But the report is strongest in relation to the long-term consequences of youth unemployment: especially in relation to the 'scarring' effect on the future life course of those experiencing unemployment in their youth (see Section 3.3 starting on page 41). The report observes that:
Recent research by Giuliano and Spilimbergo builds on the premise that young adulthood is a particularly impressionable age for the formulation of beliefs about how society and the economy function. Their study concludes that a person exposed to a recession between the ages of 18-25 years is more likely to believe that life success is due more to chance than to hard work, to support measures of government redistribution but to have little confidence in public institutions at the same time... The unskilled youth are most at risk of detaching themselves from the labour force to remain dependent on the State for the remainder of their lifetime.The ILO report does provide a thorough analysis of the cause of youth unemployment and policy prescriptions to mitigate the problem. They even have a handy diagram summarising all the barriers to youth employment:
But here again ideological blinkers prevent the authors from addressing some fairly fundamental features of the real economic landscape: there is no mention of the 'cost of labour', i.e.: wage rates. The minimum wage, for example, gets mentioned just three times in the entire report (and then only in appendices), despite its crucial role in exacerbating unemployment among unskilled workers - especially youth - in those countries with minimum wages and rising unemployment. It's not the only cause or even the main cause of youth unemployment - but it is a factor. When capital is in short supply and labour is in abundant supply (as it is in Ireland right now) then the normal workings of the labour market should see the substitution of labour for capital. But the minimum wage artificially boosts the price of labour, thereby reducing demand. And to those who would argue that the minimum wage plays a key part in boosting aggregate demand, I have to ask: why not insist on a minimum wage of €100 an hour? Sure we'd have a consumer-spending-led economic boom in no time...
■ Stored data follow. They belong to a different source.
Calculated properties

amorphous In-Ga-Zn oxide (In:Ga:Zn = 2:1:1), 12 O atoms (those within 4 Å of the defect) at an O vacancy holding one H (charge +1; as H on metal; the missing O was bonded to 1 In, 1 Ga and 1 Zn; nearest metals Ga at 1.8 Å, In at 2.3 Å, Zn at 2.6 Å, Ga at 3.3 Å and Zn at 3.5 Å) by r²SCAN (remark: not checked against measurements; a learned potential made the glass; without the cell's charged background, about 0.2 eV higher per unit of positive charge) => initial-state ⟨EB(defect) − EB(no defect)⟩ for the O 1s level of the same atoms 0.16 eV
elementary step Mo(NH2)Br3* → Mo(NH2)Br2* + Br* on β-Mo2N(001) (Mo/N termination) by rev-vdW-DF2 (remark: this method missed its lab check) => transition-state energy relative to the adsorbed reactant 0.40 eV
Si, Ti_i defect by DD-RSH-CAM => nearest-neighbor Ti-Si distance (charge state +2) 2.48 angstrom, nearest-neighbor Ti-Si distance (charge state +1) 2.47 angstrom, nearest-neighbor Ti-Si distance (charge state 0) 2.44 angstrom
reaction Si2* → 2 Si* on Si-terminated NbSi2(10-12) by RPBE//rev-vdW-DF2 (remark: not checked against measurements) => ΔEr (each adsorbed species calculated separately) 0.27 eV
(0001) face of beta-Si3N4 carrying 6.0 NH2 sites and 6.0 NH sites per nm², band of the antisymmetric N-H stretch of hydrogen-bonded NH2 bonded to Hf and Si (one mode per cell) at the reacting site after the step N-H* + Hf(OMe)4 → N-Hf(OMe)3* + MeOH, 1.5 nm² surface cell by r2SCAN+rVV10 (remark: such values missed their lab check in r2SCAN+rVV10; the product may have lower forms) => wave number (harmonic) 3504 cm⁻¹, harmonic band position after H → D exchange 2578 cm⁻¹
C (space group Fd-3m), under uniaxial tension along [221], all other stress components relaxed by GGA-PBEsol => true stress at 13.9% elongation 93.1 GPa, true stress at 15% elongation 93.0 GPa, true stress at 15.6% elongation 90.2 GPa
otherwise H-covered Ge(001)-2×1, strained by −3.0% in its plane, reaction Cl* + H* → HCl(g) (recombinative desorption) at the two atoms of one dimer (Ge-Cl and Ge-H), 2.41 nm² cell by transition-state theory on HSE06-D3(BJ)//r2SCAN+rVV10 (remark: r2SCAN+rVV10 missed its lab check on barriers; the products lie above the transition state) => log10 k (k in s⁻¹) at 300 °C -2.2, log10 k (k in s⁻¹) at 400 °C 0.1, log10 k (k in s⁻¹) at 500 °C 1.8
zinc-blende SiGe (space group F-43m), Ge_i defect, an ordered alloy, charge +1, spin 1/2, about Cs symmetry, nucleus: Si with 4 Ge at 2.40 to 2.41 Å, 4.62 Å from the atom with the most spin by PBEsol on HSE06 geometries (remark: this charge is never the stable one; the isotropic part lacks core polarization) => Fermi-contact hyperfine coupling a for silicon-29 -67.9 MHz, ²⁹Si anisotropic HFCC A_aniso (A∥ = A_iso + 2A_aniso) -2.38 MHz
gas-phase reaction CF3I → CF2I + F by a collision-limit estimate on ωB97M-V//PBE0-D3(BJ) (remark: not checked against measurements) => log10 of an upper bound on the high-pressure rate constant in s⁻¹ at 200 °C -37.2, log10 of an upper bound on the high-pressure rate constant in s⁻¹ at 300 °C -27.5, log10 of an upper bound on the high-pressure rate constant in s⁻¹ at 400 °C -20.7
pristine W(110), ordered monolayer of the phosphonic acid C12H11O3P (R-PO(OH)2 → RPO3H* + ½ H2, R = biphenyl-4-yl) by rev-vdW-DF2 (remark: not checked against measurements; a small difference, which magnifies errors) => grafting energy per additional molecule between grafting densities of 3.54 and 4.04 nm⁻² (negative = favourable) -3.5 eV, grafting energy per additional molecule between grafting densities of 4.04 and 4.72 nm⁻² (negative = favourable) -5.1 eV
zinc blende Al0.83Sc0.17N doped with 16.7% Gd on the cation sites, cell and ions relaxed to zero stress, single Al32Sc8Gd8N48 SQS cell by GGA-PBEsol (remark: not checked against measurements) => a-axis lattice constant 4.604 angstrom
alpha-Al2O3 (space group R-3c), (Si_Al–Ge_Al) defect complex, net charge 0 e by r²SCAN => O Bader charge (mean of 3 atoms, 1.5 Å from defect centre) -1.63 e, O Bader charge (mean of 3 atoms, 2.8 Å from defect centre) -1.60 e, Al Bader charge (mean of 2 atoms, 2.8 Å from defect centre) 2.52 e, O Bader charge (mean of 3 atoms, 2.9 Å from defect centre) -1.67 e, Al Bader charge (mean of 3 atoms, 3.0 Å from defect centre) 2.52 e, O Bader charge (mean of 2 atoms, 4.6 Å from defect centre) -1.67 e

Nevertheless, the ILO is right to point out the seriousness of the global youth unemployment problem. In ten and even twenty years time, the scars left by the current economic crisis will not be seen in our GDP figures and balance sheets, rather they will be seen in our failing housing estates and prisons as a generation of young people are condemned by bad choices, bad luck and bad policies to a lifetime of failure. We can't do anything about the bad luck (graduating in the middle of a severe global downturn, for instance), but we can do something about facilitating better choices and changing - or getting rid of - bad policies.
The benefits of doing so to our society and to our country will be vastly greater than anything we will allegedly gain from the continuing bail out of Anglo Irish Bank etc.